The race started with a massive low-speed (for racing) pileup which took out several cars. After a lengthy red flag to remove wreckage, the race restarted the field only made it to Turn Four before more collisions caused a full-course caution.

After a restart on lap nine, the race ran smoothly for 17 minutes, until lap 20, when another FCY was needed to pick up a BMW bumper and to reposition the front-straight tire chicane.

When all that was sorted out there were only 18 minutes of racing left, but those were some tough minutes. The drivers, frustrated by all the downtime, were revved up and racing hard, and the action was intense, but somehow, everyone managed to keep in t on the island and the race finished without incident.

Lucas Luhr and Klaus Graf in the #6 Muscle Milk Pickett racing HPD ARX-03a got their sixth win in seven races to clinch the 2103 P1 championship, but it was tight right to the end, with Guy Smith in the Dyson Lola right on Luhr’s wing until traffic gave Luhr a slight gap on the final lap.

Corvette pulled out a one-two finish in the GTE class, with BMW three and four. These cars fought hard from start to finish.
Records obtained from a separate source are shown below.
Formula	Symmetry	Method	Shear modulus [GPa]	Young's modulus [GPa]	Poisson ratio	Density [g/cm³]	Hydrostatic bulk modulus [GPa]	Universal anisotropy index	measured
LaMg2	P63/mmc	r2SCAN	17.3	44.7	0.30	3.66	36.4	0.15	LaMg2 (Fd-3m): density = 3.677 g/cm³
monoclinic CoO12Ru2Sr6	C2/m, No. 12	r2SCAN+U	65.9	168	0.28	5.62	125	0.02	-
SrY2Se3	P-3m1	r2SCAN+rVV10	34.4	88.7	0.29	5.45	70.2	3.1	-
rhombohedral Au2Pt7Sr3	R-3m, No. 166	r2SCAN	52.4	140	0.33	14.2	138	0.26	-
monoclinic K2Mn2C12O12·2H2O	P21/c, No. 14	r2SCAN+rVV10	16.2	43.2	0.33	2.52	39.8	1.7	-
trigonal Mn2O6Y	P-31m, No. 162	r2SCAN+U	58.6	157	0.34	4.82	163	1.1	-
trigonal Mo2Nb4W3	P-3m1, No. 164	r2SCAN	94.4	251	0.33	12.4	243	0.39	-
cubic Ga2IrRu	Fm-3m, No. 225	r2SCAN	112	292	0.30	13.2	240	0.01	-
orthorhombic CoSb2Y5	Pnma, No. 62	r2SCAN+rVV10	38.8	96.8	0.25	5.89	63.8	0.44	-
cubic Al16Mg6Pd7	Fm-3m, No. 225	r2SCAN	50.3	131	0.30	4.62	110	0.11	-
tetragonal CoFe8O16Zn3	P-4m2, No. 115	r2SCAN+U	74.7	197	0.32	5.27	184	0.44	-
tetragonal Ge2NbZr2	P4/mbm, No. 127	r2SCAN	97.1	240	0.23	7.55	149	0.11	-
O4PPu monazite	-	r2SCAN	58.4	151	0.29	7.62	116	0.51	density = 7.55 g/cm³ (monoclinic)
rhombohedral In2MgO6Ti	R3, No. 146	r2SCAN	76.4	198	0.30	5.80	161	0.28	-
tetragonal BaIn3Sr2	P4/mmm, No. 123	r2SCAN	17.7	44.2	0.25	5.18	29.0	2.1	-
tetragonal AlCa2Pt3Si4	P-4m2, No. 115	r2SCAN	44.2	119	0.34	7.65	125	0.27	-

Dirk Müller, leading the fields in the #56 BMW RLL ZX4 on the final restart, had to check up when Ed Brown in the #02 ESM P2 machine tore up the tire chicane on the front straight. Jan Magnussen, third in class, passed both Müller and Tom Milner in the #4 Corvette, and even led the race for a couple laps as Luhr had some problems finding traction.

Teenage star Tristan Nunez got his first ALMS victory along with co-driver Charlie Shears in the #18 Performance Tech Oreca. Shears barely avoided the first-lap pile-up, actually coming to a stop with the car’s nose wedged under another car, but was able to continue. Nunez took over and worked his way up to third.

Class leader Colin Braun had to pit to let co-driver (and team owner) Jon Bennett drive the final four laps to meet the requisite time to score points, which dropped the car to third in class. Then, two laps from the finish, Dane Cameron suspension broke, letting Nunez by for the win.

GTC also went all the way to the wire, with Dion von Moltke in the #45 Flying Lizard Porsche getting his fourth ALMS win and team owner and co-driver getting his first in 88 starts. Von Moltke held off Jeroen Bleekemolen in the #22 AJR Porsche—quite the feat—and Bleekemolen barely finished ahead of a charging Jan Heylen in the #11 JDX entry.

Heylen, who wrecked very hard in the last race, pushed very hard in this one; his very forceful pass on Sean Edwards in the #30 Momo NGT Porsche with two laps to go was just this side of a penalty, but it got the JDX car on the podium.